My turning point arrived when a product manager told me that her best ideas appeared in the shower because it was the only place she could not hear Slack. That is not a productivity anecdote. It is a trust signal. If people need running water to think, the system is loud, not strong. The fix is not a wellness webinar. The fix is fewer and clearer pathways for work to move. When channels match needs, when ownership is unambiguous, and when focus time is protected, creativity returns during business hours where it belongs.

If you are already underwater, the first step does not require a grand program. Run a one week experiment with a single team. Guard two blocks of deep work for everyone. Move status updates into a document with a simple template. Teach the communication ladder and enforce it for seven days. Then ask the team what moved faster and what felt lighter. The answers will be obvious rather than theoretical. You can expand from there without drama or slogans.

Emergencies will still happen. A client will escalate at nine in the evening. A deployment will crash. An investor will message during dinner. The goal is not to eliminate urgency. The goal is to treat urgency like a fire alarm rather than a doorbell. When alarms ring too often, the building has a design problem. You fix the wiring. You do not train people to sprint the stairs every hour.

In the end attention is the scarcest resource a young company controls. Protect it with the same care you give to runway and reputation. Do not allow anyone to withdraw focus without cost. Teach colleagues to make requests with context.

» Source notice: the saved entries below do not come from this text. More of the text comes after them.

Co 3.783 0 9.861
Co 7.565 0 9.861
Co -1.891 3.276 9.861
Co 1.891 3.276 9.861
Co 5.674 3.276 9.861
Co -3.783 6.552 9.861
Co 0 6.552 9.861
Co 3.783 6.552 9.861
Si 0 2.184 10.633
Si 3.783 2.184 10.633
Si 7.565 2.184 10.633
Si -1.891 5.46 10.633
Si 1.891 5.46 10.633
Si 5.674 5.46 10.633
Si -3.782 8.735 10.633
Si 0 8.735 10.633
Si 3.783 8.735 10.633
Si 3.789 0.019 12.175
Si 7.595 0.01 12.179
Si -1.887 3.273 12.174
Si 1.864 3.273 12.182
Si 5.677 3.295 12.187
Si -0.009 6.539 12.177
Si 3.782 6.53 12.191
Si 7.56 6.557 12.184
Si 5.661 9.815 12.179
Co 0.024 8.741 12.904
Co -3.778 8.754 12.932
Co -0.028 2.167 12.966
Co 3.765 2.217 12.954
Co 7.585 2.202 12.955
Co -1.904 5.436 12.954
Co 1.872 5.449 12.957
Co 5.683 5.469 12.996
Co 3.791 8.708 12.972
Si 5.673 1.107 13.639
Si -1.878 7.646 13.648
Si 1.884 1.107 13.732
Si -0.015 4.357 13.742
Si 1.89 7.632 13.729
Si 9.438 1.063 13.751
Si 3.774 4.399 13.76
Si 7.562 4.372 13.786
Si 5.699 7.657 13.763
Si -0.038 2.148 15.232
Si 3.732 2.207 15.239
Si 7.575 2.195 15.229
Si -1.899 5.511 15.226
Si 1.825 5.466 15.238
Si -3.702 8.786 15.211
Si 0.028 8.765 15.161
Si 5.692 5.476 15.299
Si 3.769 8.71 15.257
Co 5.616 1.133 15.897
Co -1.842 7.675 15.914
Co 9.368 1.003 16.133
Co 1.853 1.131 16.142
Co -0.044 4.325 16.138
Co 3.752 4.466 16.104
Co 1.867 7.604 16.119
Co 5.795 7.7 16.133
Co 7.553 4.343 16.215
Si 0.012 0.015 16.704
Si 5.688 3.187 16.738
Si 1.874 3.287 16.691
Si 9.415 3.298 16.733
Si 3.792 6.613 16.716
Si 7.364 0.079 16.753
Si -3.631 6.676 16.794
Si -0.099 6.665 16.834
Si -1.781 9.762 16.78
C 2.305 0.702 17.828
C 9.729 1.925 17.839
C 4.356 3.684 17.836
C -0.056 4.892 17.844
C 5.269 7.433 17.829
C 1.61 8.165 17.804
C 7.676 4.974 17.898
C 10.245 0.716 18.098
C 3.044 3.895 18.058
C 3.135 0.165 18.64
C 4.38 6.932 18.604
C 1.486 9.195 18.578
C -0.092 5.865 18.678
C 7.808 5.972 18.684
H 9.957 0.074 18.941
H 2.643 4.5 18.884
H 3.977 6.705 19.581
H 1.226 9.589 19.553
H -2.201 9.711 19.627
H -0.153 6.257 19.683
H -3.429 6.437 19.652

A slab (C18Co36H9Si72), relaxed in rev-vdW-DF2 with the first 54 atoms held:
135
Lattice="11.3475 0 0 -5.6737 9.8272 0 0 0 30" pbc="T T F"
Si 0 2.184 6
Si 3.783 2.184 6
Si 7.565 2.184 6
Si -1.891 5.46 6
Si 1.891 5.46 6
Si 5.674 5.46 6
Si -3.782 8.735 6
Si 0 8.735 6
Si 3.783 8.735 6
Co 1.891 1.092 6.772
Co 5.674 1.092 6.772
Co 9.456 1.092 6.772
Co 0 4.368 6.772
Co 3.783 4.368 6.772
Co 7.565 4.368 6.772
Co -1.891 7.643 6.772
Co 1.891 7.643 6.772
Co 5.674 7.643 6.772
Si 0 0 7.544
Si 3.783 0 7.544
Si 7.565 0 7.544
Si -1.891 3.276 7.544
Si 1.891 3.276 7.544
Si 5.674 3.276 7.544
Si -3.783 6.552 7.544
Si 0 6.552 7.544
Si 3.783 6.552 7.544
Si 1.891 1.092 9.088
Si 5.674 1.092 9.088
Si 9.456 1.092 9.088
Si 0 4.368 9.088
Si 3.783 4.368 9.088
Si 7.565 4.368 9.088
Si -1.891 7.643 9.088
Si 1.891 7.643 9.088
Si 5.674 7.643 9.088
Co 0 0 9.861
Co 3.783 0 9.861
Co 7.565 0 9.861
Co -1.891 3.276 9.861
Co 1.891 3.276 9.861
Co 5.674 3.276 9.861
Co -3.783 6.552 9.861
Co 0 6.552 9.861
Co 3.783 6.552 9.861
Si 0 2.184 10.633
Si 3.783 2.184 10.633
Si 7.565 2.184 10.633
Si -1.891 5.46 10.633
Si 1.891 5.46 10.633
Si 5.674 5.46 10.633
Si -3.782 8.735 10.633
Si 0 8.735 10.633
Si 3.783 8.735 10.633
Si 3.773 0.008 12.176
Si 7.556 0.008 12.176
Si 11.338 0.008 12.176
Si 1.882 3.283 12.176
Si 5.664 3.283 12.176
Si 9.447 3.283 12.176
Si -0.009 6.559 12.176
Si 3.773 6.559 12.176
Si 7.556 6.559 12.176
Co -0.009 2.195 12.959
Co 3.774 2.195 12.959
Co 7.556 2.195 12.959
Co -1.9 5.471 12.959
Co 1.882 5.471 12.959
Co 5.665 5.471 12.959
Co -3.791 8.747 12.959
Co -0.009 8.747 12.959
Co 3.774 8.747 12.959
Si 1.881 1.105 13.723
Si 5.663 1.105 13.723
Si 9.446 1.105 13.723
Si -0.01 4.381 13.723
Si 3.772 4.381 13.723
Si 7.555 4.381 13.723
Si -1.902 7.657 13.723
Si 1.881 7.656 13.723
Si 5.663 7.657 13.723
Si -0.023 2.214 15.218
Si 3.759 2.214 15.219
Si 7.542 2.214 15.219
Si -1.914 5.49 15.218
Si 1.868 5.49 15.219
Si 5.651 5.49 15.219
Si -3.805 8.765 15.218
Si -0.023 8.765 15.219
Si 3.759 8.765 15.219
Co 1.866 1.063 16.115
Co 5.648 1.063 16.115
Co 9.431 1.063 16.115
Co -0.025 4.339 16.115
Co 3.757 4.339 16.115
Co 7.54 4.339 16.116
Co -1.917 7.614 16.115
Co 1.866 7.614 16.115
Co 5.649 7.615 16.116
Si 3.758 0.035 16.742
Si 7.54 0.036 16.742
Si 11.323 0.035 16.74
Si 1.867 3.311 16.741
Si 5.649 3.311 16.741
Si 9.432 3.311 16.741
Si -0.025 6.587 16.741
Si 3.758 6.587 16.742
Si 7.54 6.587 16.741
C 1.863 1.635 17.825
C 5.646 1.636 17.825
C 9.429 1.635 17.825
C -0.028 4.91 17.824
C 3.755 4.91 17.825
C 7.538 4.912 17.825
C -1.919 8.187 17.825
C 1.864 8.186 17.824
C 5.646 8.188 17.826
C 1.86 2.613 18.648
C 5.642 2.613 18.649
C 9.425 2.613 18.648
C -0.032 5.888 18.648
C 3.752 5.889 18.648
C 7.534 5.889 18.65
C -1.923 9.165 18.648
C 1.861 9.164 18.647
C 5.643 9.165 18.651
H 1.859 3.068 19.628
H 5.642 3.068 19.629
H 9.425 3.068 19.628
H -0.033 6.344 19.628
H 3.752 6.344 19.628
H 7.533 6.344 19.629
H -1.924 9.619 19.629
H 1.86 9.619 19.627
H 5.642 9.621 19.63

A slab (C18Co36H9Si72), relaxed in rev-vdW-DF2 with the first 54 atoms held:
135
Lattice="11.3475 0 0 -5.6737 9.8272 0 0 0 30" pbc="T T F"
Si 0 2.184 6
Si 3.783 2.184 6
Si 7.565 2.184 6
Si -1.891 5.46 6
Si 1.891 5.46 6
Si 5.674 5.46 6
Si -3.782 8.735 6
Si 0 8.735 6
Si 3.783 8.735 6
Co 1.891 1.092 6.772
Co 5.674 1.092 6.772
Co 9.456 1.092 6.772
Co 0 4.368 6.772
Co 3.783 4.368 6.772
Co 7.565 4.368 6.772
Co -1.891 7.643 6.772
Co 1.891 7.643 6.772
Co 5.674 7.643 6.772
Si 0 0 7.544
Si 3.783 0 7.544
Si 7.565 0 7.544
Si -1.891 3.276 7.544
Si 1.891 3.276 7.544
Si 5.674 3.276 7.544
Si -3.783 6.552 7.544
Si 0 6.552 7.544
Si 3.783 6.552 7.544
Si 1.891 1.092 9.088
Si 5.674 1.092 9.088
Si 9.456 1.092 9.088
Si 0 4.368 9.088
Si 3.783 4.368 9.088
Si 7.565 4.368 9.088
Si -1.891 7.643 9.088
Si 1.891 7.643 9.088
Si 5.674 7.643 9.088
Co 0 0 9.861
Co 3.783 0 9.861
Co 7.565 0 9.861
Co -1.891 3.276 9.861
Co 1.891 3.276 9.861
Co 5.674 3.276 9.861
Co -3.783 6.552 9.861
Co 0 6.552 9.861
Co 3.783 6.552 9.861
Si 0 2.184 10.633
Si 3.783 2.184 10.633
Si 7.565 2.184 10.633
Si -1.891 5.46 10.633
Si 1.891 5.46 10.633
Si 5.674 5.46 10.633
Si -3.782 8.735 10.633
Si 0 8.735 10.633
Si 3.783 8.735 10.633
Si 7.547 0.017 12.177
Si 1.882 3.272 12.174
Si 5.655 3.292 12.177
Si 9.462 3.261 12.178
Si -0.009 6.548 12.174
Si 7.57 6.537 12.178
Si 3.764 6.568 12.177
Si -1.901 9.823 12.174
Si 5.679 9.812 12.178
Co 0.007 2.163 12.968
Co 3.771 2.184 12.95
Co 7.547 2.208 12.957
Co -1.884 5.439 12.968
Co 1.88 5.46 12.95
Co 5.656 5.483 12.957
Co -3.775 8.715 12.968
Co -0.011 8.736 12.95
Co 3.764 8.759 12.957
Si 1.896 1.071 13.735
Si 5.661 1.096 13.714
Si 9.435 1.115 13.726
Si 0.005 4.346 13.735
Si 3.77 4.371 13.714
Si 7.544 4.391 13.726
Si -1.886 7.622 13.735
Si 1.879 7.647 13.714
Si 5.653 7.667 13.726
Si 0.018 2.132 15.236
Si 3.749 2.203 15.21
Si 7.523 2.236 15.222
Si -1.873 5.408 15.236
Si 1.858 5.479 15.21
Si 5.632 5.511 15.222
Si -3.764 8.684 15.236
Si -0.033 8.755 15.21
Si 3.741 8.787 15.222
Co 1.9 1 16.136
Co 5.629 1.068 16.087
Co 9.371 1.134 16.115
Co 0.009 4.276 16.136
Co 3.738 4.343 16.087
Co 7.48 4.41 16.116
Co -1.882 7.551 16.136
Co 1.847 7.619 16.087
Co 5.589 7.685 16.116
Si 7.514 0.044 16.713
Si 5.623 3.32 16.713
Si 3.732 6.595 16.713
Si 1.901 3.271 16.784
Si 9.451 3.271 16.761
Si 0.01 6.547 16.784
Si 7.56 6.547 16.762
Si -1.881 9.823 16.784
Si 5.669 9.822 16.761
C 9.915 0.936 17.819
C 2.062 1.566 17.834
C 5.61 1.646 17.796
C 8.024 4.211 17.819
C 0.171 4.841 17.834
C 3.719 4.922 17.796
C 6.133 7.487 17.819
C -1.72 8.117 17.834
C 1.827 8.197 17.796
C 10.763 0.441 18.639
C 2.071 2.558 18.648
C 5.596 2.611 18.629
C 8.872 3.716 18.639
C 0.181 5.833 18.648
C 3.705 5.887 18.628
C 6.981 6.992 18.639
C -1.711 9.109 18.647
C 1.814 9.163 18.628
H -0.142 0.317 19.617
H 2.205 2.986 19.632
H 5.603 3.08 19.601
H -2.033 3.592 19.617
H 0.314 6.261 19.632
H 3.711 6.355 19.601
H -3.925 6.868 19.617
H -1.576 9.536 19.632
H 1.819 9.631 19.601

A slab (C18Co36H9Si72), relaxed in rev-vdW-DF2 with the first 54 atoms held:
135
Lattice="11.3475 0 0 -5.6737 9.8272 0 0 0 30" pbc="T T F"
Si 0 2.184 6
Si 3.783 2.184 6
Si 7.565 2.184 6
Si -1.891 5.46 6
Si 1.891 5.46 6
Si 5.674 5.46 6
Si -3.782 8.735 6
Si 0 8.735 6
Si 3.783 8.735 6
Co 1.891 1.092 6.772
Co 5.674 1.092 6.772
Co 9.456 1.092 6.772
Co 0 4.368 6.772
Co 3.783 4.368 6.772
Co 7.565 4.368 6.772
Co -1.891 7.643 6.772
Co 1.891 7.643 6.772
Co 5.674 7.643 6.772
Si 0 0 7.544
Si 3.783 0 7.544
Si 7.565 0 7.544
Si -1.891 3.276 7.544
Si 1.891 3.276 7.544
Si 5.674 3.276 7.544
Si -3.783 6.552 7.544
Si 0 6.552 7.544
Si 3.783 6.552 7.544
Si 1.891 1.092 9.088
Si 5.674 1.092 9.088
Si 9.456 1.092 9.088
Si 0 4.368 9.088
Si 3.783 4.368 9.088
Si 7.565 4.368 9.088
Si -1.891 7.643 9.088
Si 1.891 7.643 9.088
Si 5.674 7.643 9.088
Co 0 0 9.861
Co 3.783 0 9.861
Co 7.565 0 9.861
Co -1.891 3.276 9.861
Co 1.891 3.276 9.861
Co 5.674 3.276 9.861
Co -3.783 6.552 9.861
Co 0 6.552 9.861
Co 3.783 6.552 9.861
Si 0 2.184 10.633
Si 3.783 2.184 10.633
Si 7.565 2.184 10.633
Si -1.891 5.46 10.633
Si 1.891 5.46 10.633
Si 5.674 5.46 10.633
Si -3.782 8.735 10.633
Si 0 8.735 10.633
Si 3.783 8.735 10.633
Si 0.003 0 12.185
Si 3.784 -0.001 12.185
Si -1.883 3.275 12.176
Si 1.892 3.274 12.187
Si 5.668 3.273 12.176
Si -3.778 6.559 12.18
Si 0.018 6.565 12.181
Si 3.774 6.563 12.181
Si 1.894 9.815 12.18
Co 7.567 2.168 12.938
Co -1.864 5.477 12.934
Co 5.658 5.474 12.936
Co 0.003 2.184 12.961
Co 3.783 2.184 12.96
Co 1.896 5.463 12.957
Co -3.779 8.745 12.961
Co 0.003 8.742 12.968
Co 3.787 8.741 12.968
Si 7.571 4.383 13.618
Si 1.892 1.097 13.743
Si 5.674 1.101 13.737
Si 9.457 1.101 13.738
Si 0.003 4.376 13.729
Si 3.784 4.376 13.729
Si -1.896 7.654 13.744
Si 1.893 7.651 13.738
Si 5.682 7.655 13.745
Si -0.022 2.219 15.232
Si 3.786 2.219 15.233
Si 7.555 2.211 15.203
Si -1.909 5.503 15.218
Si 1.883 5.488 15.229
Si 5.676 5.504 15.221
Si -0.015 8.774 15.24
Si 3.781 8.774 15.24
Si -3.791 8.73 15.253
Co 7.557 4.373 15.863
Co 1.88 1.058 16.109
Co 5.666 1.084 16.13
Co 9.444 1.084 16.13
Co -0.011 4.336 16.102
Co 3.776 4.337 16.102
Co -1.912 7.617 16.128
Co 1.882 7.614 16.124
Co 5.676 7.618 16.128
Si 1.882 3.31 16.736
Si 5.768 3.383 16.737
Si 9.347 3.381 16.732
Si -0.015 0.043 16.756
Si 3.778 0.042 16.754
Si 7.556 0.044 16.752
Si 7.555 6.419 16.836
Si -0.023 6.579 16.75
Si 3.789 6.579 16.753
C 1.881 1.63 17.816
C 5.712 1.698 17.826
C 9.392 1.699 17.827
C -0.044 4.888 17.817
C 3.817 4.887 17.818
C -1.913 8.191 17.831
C 1.884 8.187 17.834
C 5.673 8.193 17.832
C 1.883 2.611 18.638
C 5.803 2.678 18.639
C 9.302 2.682 18.637
C -0.054 5.867 18.641
C 3.826 5.865 18.643
C -1.891 9.172 18.65
C 7.555 6.111 18.662
C 1.883 9.163 18.658
C 5.652 9.173 18.652
H 1.89 3.064 19.619
H 5.908 3.17 19.595
H 9.193 3.179 19.59
H -0.124 6.313 19.623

Encourage them to batch questions. Ask them to choose the lightest channel that can carry their need. These habits look small in isolation and transformative in combination.

Months after we changed our rhythm a colleague messaged at seven in the evening to say he was turning his phone off for a family dinner. He did not ask permission. He simply stated a boundary because the system made that boundary normal. The work did not suffer. It improved. Handoffs became cleaner, defects fell, and features shipped with less drama. If your days feel like a wall of blinking lights, you are not weak. You are early. The culture you scale is the system you design now. People will not remember the speed of your late night replies. They will remember whether you built a place where good work is possible. Replace availability with agreements. Replace urgency with clarity. Replace noise with momentum. You do not need a different team. You need a different design.